The same thing applies to the marriage I once had. As I comfort those who mourn, I don’t want this practice to take me steps backward. Oftentimes, in people’s well-meaning minds, there is this deep hope for a turn-around in the present state of affairs, and this hope is usually expressed very clearly.  And so, I have to negotiate these conversations very carefully, not wanting to upset the mourner further, but wanting to care for myself, too. I see not dealing with and living in reality as particularly bad for my health.


The analogy between these two important deaths in my life (the death of my father and the death of my marriage) is something that I can go on and on about. There is a major point that sets them apart, though: No one expects my Dad to miraculously rise from the dead. 

Holding Back

Holding back is something that I think I’ve managed to do quite well over the course of my life. I make it sound like if this is some sort of achievement. Well, it is in some ways, and in others, it’s not necessarily.  I had a Skype chat with a good friend of mine about a month ago – one of those good friends that are constantly scheming or threatening to set me up romantically with someone, worried that my current life is too boring. Anyway, the conversation made me quickly go over the list of people I’d dated in the past and think about what those relationships were like. We talked about the two things that stood out for me as a result of conjuring up this list: 1) the list was short, and 2) all the relationships (except for one, which lasted two years) were short.

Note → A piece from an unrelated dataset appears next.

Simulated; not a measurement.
{"formula": "TlPbRuCl6", "space_group": "P-31c", "property": "Mössbauer parameters", "of": {"nucleus": "99Ru"}, "method": {"name": "r²SCAN+rVV10", "program": "dft", "known_error": "In our tests its isomer shifts missed 11 measured ones by 0.06 mm/s on average, of a range of 1.9."}, "notes": ["The parameters are for atoms at rest. Velocities are for the γ ray of 89.4 keV. The coupling is eQVzz, for the excited level's tabulated quadrupole moment Q of +231 mb (Stone, IAEA, INDC(NDS)-0833, 2021).", "The hyperfine field rests on the calculated magnetic order, leaves out its orbital and dipolar parts, which can be as large, and isn't given as a value. In our tests on two oxides, with parallel spins, it was 0.9 and 2.9 times the measured one.", "The isomer shift is against Ru metal, from the density at the nucleus by a straight line that is fitted to the measured shifts of 11 sites. Four of those are complex ions, which we calculated in salts of our own choice. We haven't compared this nucleus's calculated couplings with measured ones.", "Spin–orbit coupling is left out, which can move the gradients at and beside Tl and Pb. In our tests it moved some heavy elements' by next to nothing, and Bi's in Bi₂Se₃ by over half.", "The gradients are those of the magnetic state, whose order, uneven filling of the orbitals or slight distortion can give a site a gradient or an asymmetry that the structure's symmetry forbids.", "The gradient at Ru depends on how its open d shell is filled, which spin–orbit coupling, left out here, can change. In our tests on four salts of Fe with nearly degenerate d orbitals, the splittings were mostly 1.6 to 3 times too large.", "The remaining notes are on the crystal's structure and ground state.", "Without a U, the gap in r²SCAN+rVV10 of a compound with moments on an open d shell can be several times too narrow.", "With spin–orbit coupling a gap in r²SCAN+rVV10 is usually too narrow, so it needn't be nearer the real one than the gap without.", "The magnetic orders were compared without spin–orbit coupling, which is strong on Ru, and can change which is lowest.", "r²SCAN+rVV10 can choose the wrong magnetic order, or give one to a crystal that really has none."], "caution": "The crystal's structure or ground state is in some doubt; see the notes after the results.", "structure": {"cell": {"a": 7.036, "c": 12.266}, "sites": [["Tl", "2b", 0, 0, 0], ["Pb", "2c", "1/3", "2/3", 0.25], ["Ru", "2d", "2/3", "1/3", 0.25], ["Cl", "12i", 0.0548, 0.3957, 0.6378]], "relaxed_in": "r²SCAN+rVV10", "starting_structure": "a calculated one from the Alexandria database"}, "values": {"sites": {"Ru": {"isomer_shift_mm_per_s": -0.66, "quadrupole_coupling_mm_per_s": 1.36, "Vzz_1e21_V_per_m2": 17.5, "asymmetry": 0, "Vzz_axis": "along c", "contact_hyperfine_field_T": null}}}, "ground_state": {"method": "r²SCAN+rVV10", "program": "dft", "energy_above_hull_meV_per_atom": 90, "magnetic_order": "ferromagnetic", "kind_of_order_is_decided_in_this_method": false}, "notes_on_the_results": {"notes": ["At Ru the calculation gives a contact hyperfine field of −18.9 T, counted as positive along the crystal's net spin moment.", "By Löwdin's projections, Ru's d orbitals hold 6.79 electrons, and dxy + dx²−y² − (dxz + dyz)/2 − dz² is +0.54, with z along the axis of Vzz. These counts move charge from anions to cations, so they compare only between sites with like neighbours, and to about 0.03 electron. A positive imbalance makes Vzz more positive, but uneven p orbitals, which aren't counted, often outweigh it.", "The remaining notes are on the crystal's structure and ground state.", "The magnetic order is undecided, since the lowest states are too close to rank with confidence.", "The gap depends on the order: in r²SCAN+rVV10 and on the same k-points, another state, with opposed spins and no net moment, has a gap that is 0.07 eV wider."]}, "run_times": {"this_property": ["r²SCAN+rVV10 single point with electric field gradients (18 atoms, 96 k-points, spin-polarised): 3.6 min on 16 vCPUs (Intel Xeon).", "r²SCAN+rVV10 single point (18 atoms, 96 k-points, spin-polarised): 4.2 min on 16 vCPUs (Intel Xeon).", "Together these used 2.1 vCPU-hours."]}}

With the one exception, they all lasted no more than a couple of months. It occurred to me that it was all about holding back, even then. Holding back from exploring each relationship further, from waiting to see how things would develop, from giving the relationship time, because it seemed clear (either before the relationship ever began, or a few weeks into it) that it couldn’t possibly last. So, why bother? I would wonder, and that would be the beginning of the end for me. Even in the two-year relationship, there was evidence of holding back (which eventually led to it dying a natural death).

This isn’t an account of regret, though. Merely a new observation. I spent much of my life holding back and holding out. Holding out for what I thought would be the real thing. I never saw the point of investing time and energy in relationships that clearly couldn’t be more than temporary.

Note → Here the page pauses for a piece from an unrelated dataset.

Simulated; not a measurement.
{"material": "amorphous Ge₄₂As₂₄Se₃₄", "nominal_atomic_percent": {"As": 24.0, "Ge": 42.0, "Se": 34.0}, "how_its_cells_were_made": "A learned potential (a NEP) cooled 6 melts of about 100 atoms (starting temperature 1200 K) at 0.7 K/ps, under 0.3 GPa, and another, PET-MAD, annealed them. VASP, in r²SCAN+rVV10 without spin, then relaxed each glass's atoms and volume at 0 K. The melts were cooled under a load, which was chosen to bring six trial glasses near their measured densities. So fast a quench leaves more disorder than a real glass has, and the composition may really crystallise or unmix.", "cell": "Number 4 of 6. One cell's values scatter about the glass's.", "atoms_in_the_cell": {"As": 24, "Ge": 42, "Se": 34}, "structure": {"method": "A learned potential's quench, last relaxed in r²SCAN+rVV10 by our DFT code.", "cubic_cell_side_angstrom": 13.832, "positions_angstrom": {"As": [[12.01, 4.37, 4.13], [0.14, 7.78, 5.89], [5.0, 11.57, 7.17], [9.11, 5.92, 2.43], [10.72, 6.13, 13.55], [3.95, 7.02, 0.64], [9.35, 5.36, 9.66], [6.97, 1.16, 6.45], [10.18, 7.46, 6.09], [12.43, 7.82, 9.53], [13.13, 6.25, 13.4], [13.21, 1.74, 0.33], [4.22, 11.34, 10.86], [5.63, 5.22, 4.31], [4.71, 12.93, 3.7], [2.1, 12.03, 0.52], [12.54, 10.08, 8.53], [10.06, 8.27, 12.57], [4.63, 5.97, 6.54], [12.98, 1.0, 10.39], [3.53, 3.79, 9.82], [13.58, 5.96, 1.92], [8.86, 5.46, 6.6], [12.84, 8.05, 3.0]], "Ge": [[5.55, 4.61, 8.57], [1.09, 0.19, 13.26], [11.97, 11.15, 11.82], [1.16, 10.23, 8.81], [9.71, 11.76, 9.66], [12.23, 6.72, 7.34], [6.04, 0.18, 1.91], [5.24, 7.25, 2.76], [0.44, 1.25, 4.6], [6.56, 8.46, 10.04], [1.44, 6.85, 9.3], [0.99, 8.61, 12.88], [10.66, 3.89, 6.08], [8.06, 4.97, 4.37], [2.23, 9.87, 11.05], [7.75, 7.77, 13.29], [3.68, 12.8, 8.95], [3.92, 12.76, 12.85], [4.82, 1.21, 5.05], [12.75, 12.95, 2.1], [8.89, 11.44, 1.59], [7.55, 7.74, 1.98], [11.16, 13.8, 9.02], [4.43, 3.14, 3.46], [13.71, 3.91, 12.97], [6.3, 2.23, 8.5], [3.98, 1.5, 8.74], [10.6, 4.59, 11.64], [2.15, 5.58, 1.47], [7.86, 1.61, 10.39], [4.77, 9.27, 8.39], [7.08, 12.74, 7.57], [11.02, 6.62, 3.89], [10.43, 13.26, 5.37], [7.01, 5.98, 10.27], [10.03, 7.63, 10.18], [9.47, 1.69, 5.98], [2.5, 13.22, 2.62], [11.6, 1.09, 12.43], [10.73, 3.0, 2.39], [11.27, 9.22, 1.38], [6.23, 9.83, 5.19]], "Se": [[10.4, 12.86, 12.79], [8.14, 9.57, 3.39], [12.31, 13.62, 6.93], [8.5, 2.67, 3.74], [12.38, 4.36, 7.65], [1.95, 1.66, 2.54], [3.22, 7.58, 10.86], [9.13, 11.68, 7.04], [13.12, 10.32, 0.09], [8.23, 13.55, 2.73], [1.54, 12.38, 7.93], [9.76, 1.94, 8.79], [12.79, 4.09, 10.74], [11.06, 11.25, 2.95], [3.01, 1.61, 6.52], [6.16, 12.91, 13.64], [0.11, 12.77, 11.31], [5.5, 2.51, 1.41], [3.09, 1.1, 12.32], [2.09, 8.47, 7.29], [8.62, 9.05, 8.92], [12.73, 9.8, 6.12], [7.01, 5.55, 12.66], [7.42, 12.98, 9.96], [1.95, 4.64, 8.31], [11.88, 1.01, 3.55], [2.63, 9.01, 0.88], [2.45, 4.56, 3.64], [9.79, 2.61, 12.71], [6.27, 7.76, 6.83], [0.66, 12.49, 4.03], [4.3, 9.07, 3.92], [2.22, 4.25, 13.27], [6.44, 9.42, 12.25]]}}, "density": {"method": "The volume that VASP's r²SCAN+rVV10 gave after the learned potential's quench.", "known_error": "It was about 4% under the measured density in 32 chalcogenide glasses and films.", "g_per_cm3": 4.73}, "thermal_conductivity": {"method": "Calculated by the harmonic theory of Allen and Feldman, in r²SCAN+rVV10 without spin, by our plane-wave PAW DFT code. That relaxed the cell's atoms again at its volume, to 0.003 eV/Å, and found its force constants by perturbation theory, at 300 eV and Γ. They were interpolated to 4×4×4 wavevectors, with the long-ranged forces of the Born charges. A mode's diffusivity sums its couplings to the others by the heat flux, and we gave that sum's delta function a Gaussian's standard deviation of 0.47 meV, which is four spacings of the lower half of the modes. The modes have Bose–Einstein statistics, and the structure is frozen at every temperature. Anharmonicity, the long free paths of sound waves, any electrons' heat and a film's interfaces are left out.", "known_error": "It usually reads low, and it failed its check on changes. For about 35 chalcogenide glasses and films at room temperature, it gave a median of about 0.75 of the measured value, and 0.6 to 1.15 for eight in ten. Most bulk selenides read about 0.7, as did Ge₂Sb₂Te₅, the best-measured film, while one laboratory's films and two Te-rich glasses mostly read high. It followed the changes among bulk Ge–Ga–Se glasses, but among like tellurides it did worse than assuming none. Other temperatures are unchecked, and many such glasses soften or crystallise below 600 K.", "at_300_k_w_per_m_k": 0.19, "along_x_y_and_z_at_300_k_w_per_m_k": [0.2, 0.187, 0.184], "by_temperature_w_per_m_k": {"100 K": 0.168, "150 K": 0.181, "200 K": 0.186, "250 K": 0.189, "300 K": 0.19, "400 K": 0.192, "500 K": 0.193, "600 K": 0.193}}, "dielectric_response": {"method": "Perturbation theory in r²SCAN+rVV10 by our DFT code, on one shifted k-point, with the ions' part from the harmonic modes at Γ. One soft mode can dominate that part in a cell.", "known_error": "These weren't checked against measurements, and defect levels in a quenched cell's gap can inflate them. In 99 chalcogenide cells the electronic constant was a median 6% above that of a method in VASP, and the static one 9%. In this cell, the program warned that the k-points may be too few for this response.", "electronic_dielectric_constant": 13.5, "static_dielectric_constant": 20.7, "mean_born_charges_e": {"As": -0.44, "Ge": 1.76, "Se": -1.86}}, "run_times": ["r²SCAN+rVV10 relaxation, perturbation theory with a field and Allen–Feldman sums in our DFT code (100 atoms): 1,074 s on 16 vCPUs (AMD EPYC)."]}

This inclination kept me out of a lot of unnecessary trouble (thank goodness!), but it did little to enhance my level of wisdom.  As I’ve alluded to before in many previous blog posts, ‘getting wisdom’ is a whole other process.

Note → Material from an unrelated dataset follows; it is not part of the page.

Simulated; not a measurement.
{"formula": "C21H15N3O", "space_group": "P-1", "property": "refractive index and optical absorption", "method": {"name": "r²SCAN+rVV10 by independent particles, moved to HSE06's gap, without excitons, local fields, phonons or spin–orbit coupling", "program": "dft", "known_error": "In our tests on three crystals of molecules or rare-gas atoms the refractive index was 6 to 9% too high, partly because their relaxed cells are denser than the measured ones."}, "notes": ["Local fields, which are strong in a molecule or a molecular ion, would lower the index most along its bonds, and can halve the birefringence, though they hardly changed a carbonate's.", "The onsets rest on HSE06's gap, which is too narrow in such crystals, and leave out excitons, which lower a real edge and so take back much of that error, or reverse it. In our two tests, that gap lay 0.3 and 0.4 eV above the measured edge of absorption.", "Coordinates of k are in the reciprocal axes of the conventional cell.", "The remaining notes are on the crystal's structure and ground state.", "In a crystal of molecules, the gap in r²SCAN+rVV10 was typically 35 to 45% narrower than by G₀W₀ in our tests."], "structure": {"cell": {"a": 5.912, "b": 10.843, "c": 12.153, "alpha": 78.02, "beta": 78.02, "gamma": 86.17}, "sites": [["C", "2i", 0.0125, 0.157, 0.2922], ["C", "2i", 0.0482, 0.323, 0.7474], ["C", "2i", 0.0517, 0.6812, 0.1328], ["C", "2i", 0.0605, 0.2186, 0.0544], ["C", "2i", 0.1309, 0.848, 0.8786], ["C", "2i", 0.1441, 0.1594, 0.463], ["C", "2i", 0.155, 0.8788, 0.7604], ["C", "2i", 0.2038, 0.224, 0.2255], ["C", "2i", 0.227, 0.2542, 0.1068], ["C", "2i", 0.251, 0.5517, 0.2997], ["C", "2i", 0.2576, 0.2473, 0.7437], ["C", "2i", 0.2784, 0.2029, 0.859], ["C", "2i", 0.321, 0.5664, 0.767], ["C", "2i", 0.3503, 0.5589, 0.1803], ["C", "2i", 0.3694, 0.4817, 0.3831], ["C", "2i", 0.3715, 0.9068, 0.2017], ["C", "2i", 0.391, 0.865, 0.3164], ["C", "2i", 0.4258, 0.2138, 0.6557], ["C", "2i", 0.42, 0.5756, 0.6497], ["C", "2i", 0.4344, 0.502, 0.8502], ["C", "2i", 0.4645, 0.1274, 0.8873], ["H", "2i", 0.0927, 0.119, 0.5537], ["H", "2i", 0.1468, 0.2621, 0.4503], ["H", "2i", 0.1535, 0.6105, 0.792], ["H", "2i", 0.2601, 0.8763, 0.9192], ["H", "2i", 0.2242, 0.966, 0.1817], ["H", "2i", 0.302, 0.9317, 0.708], ["H", "2i", 0.2612, 0.8931, 0.3842], ["H", "2i", 0.2876, 0.4756, 0.4726], ["H", "2i", 0.3165, 0.1222, 0.4308], ["H", "2i", 0.3349, 0.254, 0.2638], ["H", "2i", 0.3774, 0.3049, 0.0552], ["H", "2i", 0.3271, 0.6274, 0.5856], ["H", "2i", 0.3601, 0.4981, 0.9401], ["H", "2i", 0.4139, 0.2496, 0.567], ["H", "2i", 0.4814, 0.0977, 0.9759], ["O", "2i", 0.0236, 0.8779, 0.5918], ["N", "2i", 0.0481, 0.6123, 0.3352], ["N", "2i", 0.091, 0.246, 0.9329], ["N", "2i", 0.2448, 0.6244, 0.0952]], "relaxed_in": "r²SCAN+rVV10", "starting_structure": "a measured one from the Crystallography Open Database"}, "values": {"refractive_index_at_long_wavelengths": 1.94, "electronic_permittivity": 3.77, "refractive_index_at_589_nm": 2.06, "refractive_index_at_589_nm_by_polarisation": {"at 27° from b": 1.64, "at 23° from c": 2.06, "at 32° from a": 2.41}, "birefringence_at_long_wavelengths": 0.591, "birefringence_at_589_nm": 0.773, "abbe_number": 8.5, "onset_of_direct_absorption_at_1_per_μm_eV": 3.08, "onset_above_band_gap_eV": 0.06, "onset_of_direct_absorption_at_10_per_μm_eV": 3.11, "direct_absorption_at_589_nm_per_μm": 0, "efficiency_of_an_ideal_solar_cell_0.5_μm_thick_by_direct_absorption_percent": 3.1}, "ground_state": {"method": "r²SCAN+rVV10", "program": "dft", "energy_above_hull_meV_per_atom": 205, "magnetic_order": "none"}, "notes_on_the_results": {"notes": ["Every transition is moved up by 0.69 eV, which makes the least direct gap 3.08 eV, as in HSE06. The band gap in HSE06 is 3.02 eV, and without phonons nothing is absorbed between the two.", "The transition across r²SCAN+rVV10's least direct gap, at a point near k = (0.32, 0.1, 0.36), is weak: its Kane energy 2|p|²/m is 0.12 eV, as a mean over polarisations. That is summed over the 2 transitions within about 0.03 eV of the lowest. The first transition at that point whose mean Kane energy is 1 eV or more lies 0.76 eV higher. But absorption is strong just above that gap, so the transition across the least direct gap doesn't describe the edge.", "The polarisations' onsets lie close together: their spread, from where one reaches 1 per μm to where all do, is 0.01 eV.", "Up to 10 eV, the mean ε₂, smoothed by 0.1 eV, has peaks of 4.4 at 3.5 eV, 4.3 at 4.9 eV, 3.4 at 6.3 eV and 1.7 at 7.2 eV.", "Sunlight (AM1.5G) offers 1.7 mA/cm² above the band gap of 3.02 eV, of which a film 500 nm thick on a mirror, with no reflection at its front, absorbs 1.2 by direct transitions. With only the radiative loss of a perfect absorber with that gap, a film's efficiency would be 3.1%."]}, "run_times": {"this_property": ["HSE06 single point with band energies (80 atoms, 12 k-points, bands at 6 k-points): 27 s on 32 vCPUs (AMD EPYC).", "r²SCAN+rVV10 single point with independent-particle optics (80 atoms, 24 k-points, 12-point k-mesh for the optics, 306 bands, k·p interpolation between the k-points): 74 s on 16 vCPUs (Intel Xeon).", "r²SCAN+rVV10 single point with independent-particle optics (80 atoms, 24 k-points, 1 k-point for the optics, 102 empty bands): 31 s on 16 vCPUs (Intel Xeon).", "Together these used 42 vCPU-minutes."]}}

There’s a young person in my life who has a slightly different approach to her relationships: some holding back, but without necessarily holding out.  Because why hold out for the unknown (my words, not hers – just my personal analysis of her approach)? In other words, why not enjoy the process of getting to know the person that’s in your life right now, regardless of where it’s meant to lead? Why not take interest in a person simply because they’re a person, whether a relationship with that person will lead you to the altar or not? Sounds quite reasonable, actually, but it’s a completely new thought for me.

Hmmm … I have no personal answers right now; I need to think about this some more. These are just some fresh thoughts for further consideration. In all your ‘getting,’ though, get wisdom – whatever your stance on the issue.